Fuel oil is a lighter type of oil, or a liquid byproduct of crude oil, which is used for energy, especially for heating. When petroleum is refined, there are two main categories under which it is classified: distillate oils, including diesel, and residual oils, which include things like kerosene. There are different types of fuel oils in each category. The distillate type is generally used for home heating.
While gasoline is also a byproduct of the petroleum refining process, it is far less stable than the fuel oil used to heat homes and commercial properties. Even so, the rise and fall of gas prices is generally a good indicator of the stability, or lack thereof, of other oil prices. Since the price of crude oil directly affects the price of oil used for fuel, consumers should be prepared to pay more to heat their homes as the worldwide demand for oil and gas continues to increase.

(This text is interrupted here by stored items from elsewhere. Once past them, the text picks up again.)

Simulation summary

| compound | symmetry | case | theory | remark | result |
|---|---|---|---|---|---|
| the reaction H2* → 2 H* on Mo/Si-terminated tetragonal MoSi2(110) | - | - | rev-vdW-DF2 | - | transition-state H–H bond length for the bond being broken 1.38 Å; transition-state imaginary-mode wavenumber with immobile slab atoms, sign dropped 779 cm-1; total net Bader charge of the adsorbed species in the TS geometry -0.43 e; E_ZPE(TS) − E_ZPE(IS) -0.10 eV |
| formation of the C2H4⁺ fragment ion via e⁻ + Au(C2H4) → Au + C2H4⁺ + 2e⁻ in the gas phase | - | - | PBE0-D3(BJ)//ωB97X-D3(BJ) | not checked against measurements | thermochemical reaction threshold ΔE(0 K) 10.77 eV |
| elemental silicon | Fd-3m | under [111] uniaxial compressive stress | DFT-r2SCAN | - | stiffness of the softest long-wavelength acoustic mode at 18% compressive strain 13.5 GPa |
| the reaction Mo(PF3)3* → Mo(PF3)2* + PF3* on Si-terminated Mo3Si(110) | - | - | rev-vdW-DF2 | this method missed its lab check | activation energy from the adsorbed reactant 1.26 eV |
| Mo(110) surface reaction step Al(CH3)2(s) + MoF5(s) → Al(CH3)2F(s) + MoF4(s), with (s) denoting an adsorbed surface species | - | - | harmonic transition-state theory on rev-vdW-DF2 | this method missed its lab check on barriers; a pose with a barely broken bond is lower; only an estimate, as no saddle converged | log10 of the site-normalized backward rate constant in s⁻¹ at unit coverages, 300 °C 4.0 |
| low-density amorphous InGaZnO4 (4.75 g/cm³) | - | In atom (neighbours O at 2.01, 2.05, 2.10, 2.14 and 2.49 Å; nearest metal Zn at 2.91 Å; 2.79 Å from the defect) at interstitial H (charge 0; as H on metal; nearest metals In at 2.3 Å, In at 2.5 Å, In at 2.6 Å, Ga at 2.7 Å and In at 2.8 Å) | LAK on r2SCAN geometries | a learned potential made the glass; the structure isn't a minimum in HSE06; the isotropic part lacks core polarization; this form is never the stable one in HSE06 | a_iso(¹¹⁵In) -59.9 MHz; ¹¹⁵In A-tensor principal value (smallest by absolute value) -58.2 MHz; principal value of A(¹¹⁵In) with the second-largest magnitude -59.9 MHz; largest-magnitude eigenvalue of the In-115 hyperfine matrix -61.5 MHz |
| gaseous Si(NC4H8) | - | name: (pyrrolidino)silicon | binary-encounter-Bethe (BEB) theory on Hartree-Fock orbitals with an ωB97M-V threshold | not checked against measurements | peak total electron-impact ionisation cross-section 15.7 Å²; electron impact energy at maximum σ_ion 68 eV |
| CF3COOH on the bare RuAl(110) surface | - | not dissociated, surface concentration 1.00E14 cm-2 | r2SCAN+rVV10 | - | Bader charge on the adsorbate (net, positive for electron loss) -0.97 e; work function shift upon adsorption -0.04 eV |
| Si-Si scission by HF2⁻(aq) (Si model cluster: Si(OH)3-SiH3) | - | 1 further explicit water, etchant at 1 mol/L, associative path | LC-ωPBE-D3(BJ)/SMD//B3LYP-D4 | this method missed its lab check; the change with temperature is unreliable; with so few waters the separated reactants lie too high, so the etchant seems too reactive | common logarithm of the transition-state theory (TST) rate per bond per second in 1 molar etchant at 80 °C 0.6 |
| nickel monoaluminide | Pm-3m | pair of substitutional Ti on the Al site and off-centre substitutional C on the Ni site, isostructural with CsCl, 108 atomic sites per supercell | DFT-r2SCAN | not checked against measurements; the lone C has another site of nearly the same energy; may include binding to the vacancy beside C | Eb of the most stable configuration found (Eb > 0 for attraction) 0.895 eV |
| gaseous VO(NH2)2 | - | name: diamidooxovanadium | CCSD(T)//ωB97X-D3(BJ) | not checked against measurements; a large triples correction | vertical ionization energy 7.86 eV; ionization energy (adiabatic) 7.63 eV |
| amorphous SiO2 on monolayer MoS2 | - | mean line of the regular S atoms inside the monolayer MoS2 in a stack | r2SCAN ΔSCF on HSE06+D3(BJ) geometries | one small model of the interface | core-level S 2p3/2 binding energy (from the valence band maximum of monolayer MoS2, calibrated to one measured line) 161.06 eV |
| gaseous ZrI3 | - | N2 bath gas at 100 Pa, reactant at 10 Pa | unimolecular rate theory on PBE0-D3(BJ) | the same calculation in ωB97M-V missed its lab check on main-group rates; a ground state's spin is unsure | log10 of an upper bound on the total one-step unimolecular decomposition rate in s⁻¹ at 100 °C -35.2; log10 of an upper bound on the total one-step unimolecular decomposition rate in s⁻¹ at 200 °C -25.1; log10 of an upper bound on the total one-step unimolecular decomposition rate in s⁻¹ at 300 °C -18.7; log10 of an upper bound on the total one-step unimolecular decomposition rate in s⁻¹ at 400 °C -14.2 |
| M-phase (P21/c) ZrO2 (011) film with 8 layers of metal ions and vacuum on both sides | - | double-sided HCl adsorption, 1 per side per 38 Å² cell | PBEsol on r2SCAN+rVV10 geometries | not checked against measurements; sensitive to the arrangement of H | absolute vacuum-level difference between the two surfaces 0.00 eV |
| Σ9 (114)[1-10] symmetric tilt grain boundary in bcc Ta | - | - | DFT-PBEsol | not checked against measurements; may depend on the cell's size | work of separation 4.59 J/m^2 |
| gas-phase reaction Al(CH3)3 → Al(CH3)2 + CH3 | - | - | ωB97M-V//PBE0-D3(BJ) | not checked against measurements | ΔHr(T = 298 K) 356.6 kJ mol⁻¹ |
| electron-impact ion-pair formation from gas-phase InCl(AsH3) giving In(AsH3)⁺ and Cl⁻ | - | - | ωB97M-V//ωB97X-D3(BJ) | not checked against measurements | thermochemical reaction threshold ΔE(0 K) 6.18 eV |
| otherwise clean GaAs(110) | - | reaction H* + H* → H2(g) (recombinative desorption) at two top atoms that surface each other across a trough (Ga-H and As-H), 1.35 nm² cell | r2SCAN+rVV10 | not checked against measurements | overall reaction energy, products separated -0.20 eV; ΔE_rxn (adsorbed products, before desorption) -0.28 eV; desorption energy of the gaseous product 0.08 eV |
| clean TiN(100) surface | - | ordered monolayer of the phosphonic acid C6H7O3P (R-PO(OH)2 → RPO3H* + ½ H2, R = phenyl), 4.48 molecules per square nanometre, with 2 in the computational cell | rev-vdW-DF2 | not checked against measurements | grafting energy per molecule from the vapour onto the ungrafted surface (favourable when negative) -3.25 eV; area-normalized reaction energy with respect to the uncoated substrate and the vapor (negative values favorable) -14.6 eV/nm²; work function of the surface without the monolayer 3.19 eV |
| ruthenium metal | P63/mmc | substitutional Cu on the Ru site at the maximum of the generalized stacking fault energy (GSFE) curve for 1/3[1-100] slip on the (0001) plane | RPBE on r2SCAN geometries | not checked against measurements; the reference site may not be converged | segregation energy at the site closest to the fault plane (negative = bound) -0.485 eV |
| a-SiO2 slab with 4.1 surface OH per nm² | - | reaction O-[C6H15Si]* + Ru(EtCp)2 → O-Ru(EtCp)* + [C6H15Si]EtCp (Ru(EtCp)2 = bis(ethylcyclopentadienyl)ruthenium) at a full inhibitor layer of butyl(dimethylamino)dimethylsilane (bound by SiMe2(nBu)(NMe2) + H* → SiC6H15* + C2H7N; 2.1 per nm²), 1.45 nm² periodic slab model | HSE06-D3(BJ)//r2SCAN+rVV10 | not checked against measurements; from a constrained structure, not a true saddle; one patch of a glass that a learned potential made; the slab has a lower form | apparent barrier (transition state vs. separated reactants) 3.77 eV; activation barrier from the adsorbed state 4.54 eV |
| bixbyite indium sesquioxide | - | nitrogen-on-oxygen substitution (N_O), charge-state-specific ground-state geometry | DFT-r2SCAN | not checked against measurements | relaxation volume of the defect with charge +2, electron chemical potential at the VBM 6.9 Å³; relaxation volume ΔV_rel of the +2 charge state, Fermi energy at the conduction band edge 17.7 Å³ |
| Lu3Cu4Si4 | Immm | r2SCAN structure, axes a < b < c | DFT-HSE06 | - | areal ballistic conductance for transport normal to the (001) plane 0.194 ×10¹⁵ S/m²; areal ballistic conductance for transport normal to the (100) plane 0.322 ×10¹⁵ S/m²; areal ballistic conductance for transport normal to the (010) plane 0.234 ×10¹⁵ S/m²; areal ballistic conductance for transport normal to the (110) plane 0.316 ×10¹⁵ S/m²; areal ballistic conductance for transport normal to the (101) plane 0.315 ×10¹⁵ S/m²; areal ballistic conductance for transport normal to the (011) plane 0.237 ×10¹⁵ S/m² |
| the aqueous reaction Si(OH)3(SiH2CH3) + H2O → SiH3(CH3) + Si(OH)4 | - | undissociated molecules at 1 mol/L in pure water, no explicit solvent | ωB97M-V/SMD//B3LYP-D4 | checked against only a few measurements | G(products) − G(reactants) at 25 °C -133.1 kJ mol⁻¹; change in electronic energy on reaction -117.2 kJ mol⁻¹ |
First-principles data

Al$_{3}$Co$_{2}$Cu in I4/mmm, tetragonal, [100], [001] shear strain component = +2.25% | PBEsol | density of states within about 0.4 eV of the Fermi energy 0.506 states/eV per atom | ΔE vs. the undeformed cell 2.521 meV per atom | shear component of the stress tensor 3.046 GPa
GeSb$_{2}$S$_{4}$ in R3m, rhombohedral, (0001) plane strained biaxially by -1.6% | rev-vdW-DF2 | ΔE vs. the undeformed cell 4.079 meV per atom | average in-plane normal stress (+ tensile, − compressive) -1.688 GPa
LaNi3PtAl6 in Amm2 | r2SCAN+rVV10 | volume 15.4 Å^3/atom
Ni$_{2}$La$_{3}$O$_{6}$ in I4/mmm, tetragonal, (001) plane strained biaxially by -2.4% | r²SCAN | a 3.837 Å | length of lattice vector c 19.83 Å | crystal density 7.166 g/cc | average nearest-neighbor distance 2.126 Å | shortest La–X distance (X in the first shell) 2.332 Å | longest La bond length in the first coordination shell 2.539 Å [lab value: unstrained Ni2La3O6 (I4/mmm): a = 3.969, c = 19.315 Å (298 K, diffraction)]
La2Pd3Au4 in Fmmm, -3% biaxial strain in the (100) plane, other dimensions held | r²SCAN | average nearest-neighbor distance 2.768 Å | shortest La–X distance (X in the first shell) 3.067 Å | longest La bond length in the first coordination shell 3.501 Å
Mn3Ni5 in Cmmm, -2% uniaxial strain along [010] | PBEsol | a 6.788 Å | lattice parameter b 7.173 Å | length of lattice vector c 3.691 Å | crystal density 8.467 g/cc | average nearest-neighbor distance 2.447 Å | shortest Ni–X distance (X in the first shell) 2.433 Å
ordered NbWS$_{3.5}$Te$_{0.5}$ in P3m1, trigonal | rev-vdW-DF2 | volume 19.3 Å^3/atom
YScGa6 in P4/mmm | PBEsol | formation energy -0.56 eV/atom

The costs of refining must also be figured in to the price, as must the costs of transporting and distributing it. When the price of crude oil rises, gas prices go up, so the price of transporting fuel oil does as well. This may be felt even more by families that live in rural locations, requiring longer trips to transport and distribute the oil.
Seasonal issues tend to play a role in the price of fuel oil as well. During periods when the demand for gasoline is high, refining companies process less oil for heating. This means that, when the demand for home heating oil increases, so will the price because the supply is limited. This fact often causes the price to rise quickly and sharply.
In the U.S., much of the oil that is consumed, including heating oil, comes from foreign sources. Some of the refining is done in the domestically, but the rest is refined in other countries such as Canada or Venezuela, which may also affect the price.